NC Dems chair urges Biden campaign to show up ahead of 2024
North Carolina’s Democratic party chairwoman is urging President Biden’s reelection campaign to address its “showing up problem” in the state in the run-up to the 2024 election.
Anderson Clayton, who at 25 is the youngest state party leader, told Washington Post Live on Monday that Democrats were taking the wrong lesson from recent losses in the state.
“I think that the idea right now is that the Democratic Party has a messaging problem, and I really don’t believe that. I believe we have a showing up problem,” she told The Post’s Marianna Sotomayor.
Former President Trump won North Carolina by 74,481 votes in 2020, and Republicans retained control of an open Senate seat in 2022. However, Gov.

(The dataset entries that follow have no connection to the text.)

Simulation summary

[GGA-PBEsol] TcRuAl2 in #225, wavelength: 633, thickness: 10: red–green coordinate a* = 31, color coordinate b* = 25, chroma = 40, fraction of incident solar radiation absorbed by a flat surface = 25 %, daylight transmittance at a film thickness of 10 nm = 70 %, energy width of the hyperbolic regime = 0.00 eV
[GGA-PBEsol] LiSrTl in P63/mmc, wavelength: 300, thickness: 10: red–green coordinate a* = -1, color coordinate b* = 17, chroma = 17, fraction of incident solar radiation absorbed by a flat surface = 36 %, daylight transmittance at a film thickness of 10 nm = 50 %, energy width of the hyperbolic regime = 0.00 eV
[r2SCAN meta-GGA] HfTa15O35 in #1, wavelength: 633, thickness: 10: red–green coordinate a* = 30, color coordinate b* = 14, chroma = 33, fraction of incident solar radiation absorbed by a flat surface = 57 %, daylight transmittance at a film thickness of 10 nm = 88 %, energy width of the hyperbolic regime = 1.33 eV
[GGA-PBEsol] MgPd2Sn in #225, wavelength: 633, thickness: 10: red–green coordinate a* = 32, color coordinate b* = -18, chroma = 37, fraction of incident solar radiation absorbed by a flat surface = 32 %, daylight transmittance at a film thickness of 10 nm = 67 %, energy width of the hyperbolic regime = 0.00 eV
[GGA-PBEsol] CsRbAu in #63, wavelength: 555, thickness: 200: red–green coordinate a* = -1, color coordinate b* = -1, chroma = 1, fraction of incident solar radiation absorbed by a flat surface = 66 %, daylight transmittance at a film thickness of 200 nm = 0.0 %, energy width of the hyperbolic regime = 0.00 eV
[r2SCAN meta-GGA] LiAuZn2 in #225, wavelength: 633, thickness: 10: red–green coordinate a* = 3, color coordinate b* = 21, chroma = 22, fraction of incident solar radiation absorbed by a flat surface = 20 %, visible light transmittance of a 10 nm thick film = 45 %, energy width of the hyperbolic regime = 0.00 eV
[GGA-PBEsol] Li3CaHg2 in #191, wavelength: 555, thickness: 10: red–green coordinate a* = -2, color coordinate b* = 8, chroma = 8, fraction of incident solar radiation absorbed by a flat surface = 24 %, daylight transmittance at a film thickness of 10 nm = 45 %, energy width of the hyperbolic regime = 0.00 eV
[r2SCAN meta-GGA] Na8PdBi7Sb2 in #6, wavelength: 633, thickness: 10: red–green coordinate a* = 1, color coordinate b* = 3, chroma = 3, fraction of incident solar radiation absorbed by a flat surface = 33 %, daylight transmittance at a film thickness of 10 nm = 61 %, energy width of the hyperbolic regime = 1.71 eV
[GGA-PBEsol] Na7InS3 in #139, wavelength: 633, thickness: 10: red–green coordinate a* = 23, color coordinate b* = -10, chroma = 25, fraction of incident solar radiation absorbed by a flat surface = 60 %, daylight transmittance at a film thickness of 10 nm = 81 %, energy width of the hyperbolic regime = 1.56 eV
[GGA-PBEsol] Li6NiZn2Si3 in #44, wavelength: 555, thickness: 10: red–green coordinate a* = -9, color coordinate b* = -13, chroma = 16, fraction of incident solar radiation absorbed by a flat surface = 44 %, daylight transmittance at a film thickness of 10 nm = 38 %, energy width of the hyperbolic regime = 0.00 eV
[r2SCAN meta-GGA] MgRh4Ir4 in #164: red–green coordinate a* = 0.00, minimum plasma frequency over polarization directions = 3.90 eV, fraction of incident solar radiation absorbed by a flat surface = 19 %, plasmonic FOM (−Re ε/Im ε) at 633 nm = 1.03, optical reflectivity at a wavelength of 633 nm = 80 %, daylight transmittance at a film thickness of 10 nm = 12 %
[GGA-PBEsol] Li2PtSb in #216, wavelength: 800, thickness: 10: red–green coordinate a* = 7, color coordinate b* = -18, chroma = 20, fraction of incident solar radiation absorbed by a flat surface = 41 %, daylight transmittance at a film thickness of 10 nm = 70 %, energy width of the hyperbolic regime = 0.00 eV
[GGA-PBE] TaNi2 in I4/mmm, wavelength: 633, thickness: 10: red–green coordinate a* = -1, color coordinate b* = -6, chroma = 6, fraction of incident solar radiation absorbed by a flat surface = 46 %, visible light transmittance of a 10 nm thick film = 12 %, energy width of the hyperbolic regime = 0.00 eV
[GGA-PBEsol] Li2Pt2B in P4/mbm, wavelength: 633, thickness: 10: red–green coordinate a* = 0.00, color coordinate b* = -12, chroma = 12, fraction of incident solar radiation absorbed by a flat surface = 55 %, daylight transmittance at a film thickness of 10 nm = 44 %, energy width of the hyperbolic regime = 0.48 eV
[r2SCAN meta-GGA] KBi in #51, wavelength: 1550, thickness: 10: red–green coordinate a* = -1, color coordinate b* = 1, chroma = 1, fraction of incident solar radiation absorbed by a flat surface = 53 %, daylight transmittance at a film thickness of 10 nm = 41 %, energy width of the hyperbolic regime = 0.93 eV
[r²SCAN+rVV10] Sr14C38P7 in #147, wavelength: 633, thickness: 10: red–green coordinate a* = -4, color coordinate b* = 8, chroma = 9, fraction of incident solar radiation absorbed by a flat surface = 60 %, daylight transmittance at a film thickness of 10 nm = 68 %, energy width of the hyperbolic regime = 1.30 eV
[r2SCAN meta-GGA] Li2Mg5Hf10N16 in #166, wavelength: 633, thickness: 10: red–green coordinate a* = 0.00, color coordinate b* = 25, chroma = 25, fraction of incident solar radiation absorbed by a flat surface = 58 %, daylight transmittance at a film thickness of 10 nm = 81 %, energy width of the hyperbolic regime = 0.81 eV
[GGA-PBEsol] perovskite CaMoO3, wavelength: 633, thickness: 10: red–green coordinate a* = 40, color coordinate b* = 70, chroma = 80, fraction of incident solar radiation absorbed by a flat surface = 37 %, daylight transmittance at a film thickness of 10 nm = 95 %, energy width of the hyperbolic regime = 0.02 eV
[GGA-PBEsol] Pd4Al5Si3 in #215, wavelength: 585, thickness: 10: red–green coordinate a* = 26, color coordinate b* = -16, chroma = 31, fraction of incident solar radiation absorbed by a flat surface = 30 %, daylight transmittance at a film thickness of 10 nm = 56 %, energy width of the hyperbolic regime = 0.00 eV
[GGA-PBEsol] Ca2HgN in P-3m1, wavelength: 1550, thickness: 10: red–green coordinate a* = 18, color coordinate b* = 1, chroma = 18, fraction of incident solar radiation absorbed by a flat surface = 52 %, daylight transmittance at a film thickness of 10 nm = 47 %, energy width of the hyperbolic regime = 0.86 eV
[r2SCAN meta-GGA] Li2Mg4Hf9N14 in #164, wavelength: 633, thickness: 10: red–green coordinate a* = 36, color coordinate b* = 1, chroma = 36, fraction of incident solar radiation absorbed by a flat surface = 47 %, daylight transmittance at a film thickness of 10 nm = 94 %, energy width of the hyperbolic regime = 0.25 eV
[r2SCAN meta-GGA] Li4AgH3 in #166, wavelength: 633, thickness: 10: red–green coordinate a* = -3, color coordinate b* = 40, chroma = 40, fraction of incident solar radiation absorbed by a flat surface = 47 %, daylight transmittance at a film thickness of 10 nm = 85 %, energy width of the hyperbolic regime = 2.06 eV
[GGA-PBEsol] BaSb3Te4 in #221, wavelength: 633, thickness: 10: red–green coordinate a* = 0.00, color coordinate b* = 5, chroma = 5, fraction of incident solar radiation absorbed by a flat surface = 15 %, daylight transmittance at a film thickness of 10 nm = 43 %, energy width of the hyperbolic regime = 0.00 eV
[GGA-PBEsol] B2 PdAl, wavelength: 633, thickness: 10: red–green coordinate a* = 43, color coordinate b* = -2, chroma = 43, fraction of incident solar radiation absorbed by a flat surface = 27 %, daylight transmittance at a film thickness of 10 nm = 70 %, energy width of the hyperbolic regime = 0.00 eV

Roy Cooper (D) has shown that Democrats can win in the state.
Clayton urged Biden and Vice President Harris to invest time in the state — which carries 15 electoral college votes — in the months ahead.
“I want Joe Biden and Kamala Harris to come to North Carolina and run strong on their record,” Clayton said. “And also, drum up that energy and excitement that we didn’t have in 2020 and 2022 here on the ground.”
Clayton pointed to efforts to expand internet connectivity and reduce the cost of insulin as important successes that need to be trumpeted by Biden’s campaign.
Leading up to the 2020 election, the Biden-Harris campaign hit North Carolina about 9 times, whereas the Trump-Pence campaign visited approximately 18 times, according to a Washington Post analysis.
A number of Democratic activists told Vox after the 2020 election that the party’s “Trump or else” strategy was a failure in the state, suggesting Democrats should focus on solutions to the challenges facing voters.
Though North Carolina is often considered a swing state, Biden’s loss was not unusual. Barack Obama was the only Democrat to win a presidential election in the state since 1980.
But Clayton pointed out that if more Democrats had voted in 2020 and 2022, when Cheri Beasley lost the Senate race, the results could have been flipped.
Democrats could be facing an even steeper climb if the GOP-led state Legislature is able to pass voting reforms that limit same-day voter registration and voting by mail. Cooper has vetoed previous versions of the bill, but Republicans now have veto-proof majorities in both chambers.
That bill is part of nationwide GOP efforts to restrict voting on college campuses and among other groups that have historically favored Democrats in North Carolina and elsewhere.
Clayton said mobilizing college campuses would be key to boosting the Democratic vote, however those efforts could be significantly curbed by the GOP legislation.